Now and then my mother will come across some documents from my grandparents’ house in Amite and share them with me. They’re always fascinating, but this weekend she gave me a bunch of recipes, most of which were handwritten by my grandmother.

The first one I saw was actually addressed to me, on her stationary.

“Dear Robert,

Here are the instructions for your cake and I’m sending you some cake too.

Your Irish potatoes have come up.”

The other side of the paper has the recipe, which I will share with you shortly so that you will understand why it was my favorite birthday cake.

My grandmother was a frugal woman, and the particular piece of her stationary on which she wrote the note and recipe was originally dated April 9, 1973, addressed, “Dear Olga,” and started, “We want to express our… ” The date and the salutation were scratched out.

My grandfather was the president of SLU for many years, and they both had a lot of friends. I suspect she wrote a lot of notes expressing regrets, condolences, happiness and pride. I do remember their garden when I was a child and when I go back to their house in Amite I can still see the remnants of the furrows in the back field.

I wish I could remember planting potatoes with my grandfather, because apart from the fact that it had to be after April 9, 1973 and couldn’t have been much later than March 7, 1979, I don’t know when she wrote it. It’s not the most important thing, because I have the recipe and I hope to share some more of them in the near future – including those which call for canned soup and “Oleo,” which is a thing I am old enough to remember.

Here is the recipe as she wrote it in her beautiful script:

 

“Instructions” for

Heavenly Hash Cake

Preheat oven to 350°

1 stick of butter melted & cooled

1 cup sugar

¾ cup self-rising flour

2 tablespoons cocoa

1 cup chopped pecans

2 eggs

To melted butter add sugar and beat lightly, add eggs one at a time. Add remaining ingredients. Pour into pan lined with waxed paper, bake 30 minutes only.

Icing

½ large bag marshmallows cut in half. Place on cake while cake is still hot.

1 box powdered sugar

½ stick of butter

2 tablespoons cocoa

2 or 3 tablespoons cream or milk

Mix and pour over cake.”

 

Kids it doesn’t get any better than this. When you put the marshmallows on the hot cake they start to melt and then you pour the warm “frosting” (which is more like fudge) on top and it’s go-time. The pecans really make it, so don’t skimp on them.

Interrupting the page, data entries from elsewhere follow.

Q: What does r²SCAN give for Ti₃FeS₆ [R3̄, No. 148]?
A: The Fermi-level density of states is 0.35 per eV per atom.

Task: estimate the r2SCAN+rVV10 shifted to the HSE06 gap result for RbSn2Br5 [I4/mcm].
Answer: refractive index for 589 nm light polarised normal to the c axis 2.38 and real part of the refractive index for E ∥ c at 589 nm 2.26

Q: What does r²SCAN give for In₃La₅Ca [P6̄2m, No. 189]?
A: The magnetic moment is 0.22 μB per atom.

Task: estimate the r²SCAN result for InZnTiZr [P4mm, No. 99].
Answer: ε1 at 633 nm 0.62 and imaginary permittivity ε″ at 633 nm 17

Q: What does r2SCAN+SOC give for C₁₀H₈CdN₂O₄S [P4̄2₁m, No. 113]?
A: The magnitude of the valence-band spin splitting is 0.00 meV and the spin splitting ΔCB is 0.00 meV.

Task: estimate the r²SCAN result for Rh₂InLi₃O₆ [C2/m, No. 12].
Answer: indium 5s occupation number per atom 0.6, centroid of the occupied In 5s PDOS (E_VBM = 0) -5.70 eV, indium 5p occupation number per atom 0.7, centroid of the occupied In 5p PDOS (E_VBM = 0) -5.11 eV, rhodium 4d occupation number per atom 7.4 and centroid of the occupied Rh 4d PDOS (E_VBM = 0) -2.10 eV

Task: estimate the r²SCAN result for Ga₃RuLa₆ [P2₁/c, No. 14].
Answer: N_5d(EF) of La in states/(eV·La atom) 0.64, N_4f(EF) of La in states/(eV·La atom) 0.10, N_4d(EF) of Ru in states/(eV·Ru atom) 0.32, N_4s(EF) of Ga in states/(eV·Ga atom) 0.018 and N_4p(EF) of Ga in states/(eV·Ga atom) 0.63

Q: What does r²SCAN give for Hf3Zr3AuSb2 [P-62m]?
A: The hafnium 5d occupation number per atom is 3.1, the occupied Hf 5d band center relative to the Fermi level is -1.93 eV, the zirconium 4d occupation number per atom is 3.2, the occupied Zr 4d band center relative to the Fermi level is -1.70 eV, the gold 5d occupation number per atom is 9.3 and the occupied Au 5d band center relative to the Fermi level is -6.01 eV.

There are things missing from this recipe that my grandmother didn’t think worth including. Also it was a pretty small piece of paper. Things like the size of the pan in which you bake the cake: I know it was square and in my memory it was huge. It was probably a square, 9” pyrex-type dish. I also suspect she was using a stand mixer as opposed to beating everything by hand but I can’t say that for sure.

I know I’m not the only member of her family that wishes we could have gotten her to write down recipes for a lot of the things she cooked, because most of what we have are things she didn’t cook all that often. She wouldn’t have understood why we’d want a recipe for fried chicken with milk gravy any more than I feel like my kids need a recipe for a grilled cheese sandwich.

It’s always possible she wrote more recipes that we’ll find tucked into one cookbook or another. But I’m happy with what I have and my memories of her whistling in the kitchen. I do that too, now and I also have the bad habit of being over-critical of my own cooking. She gave me those things and a love of cooking and I’m grateful.

It’s nice to feel grateful these days.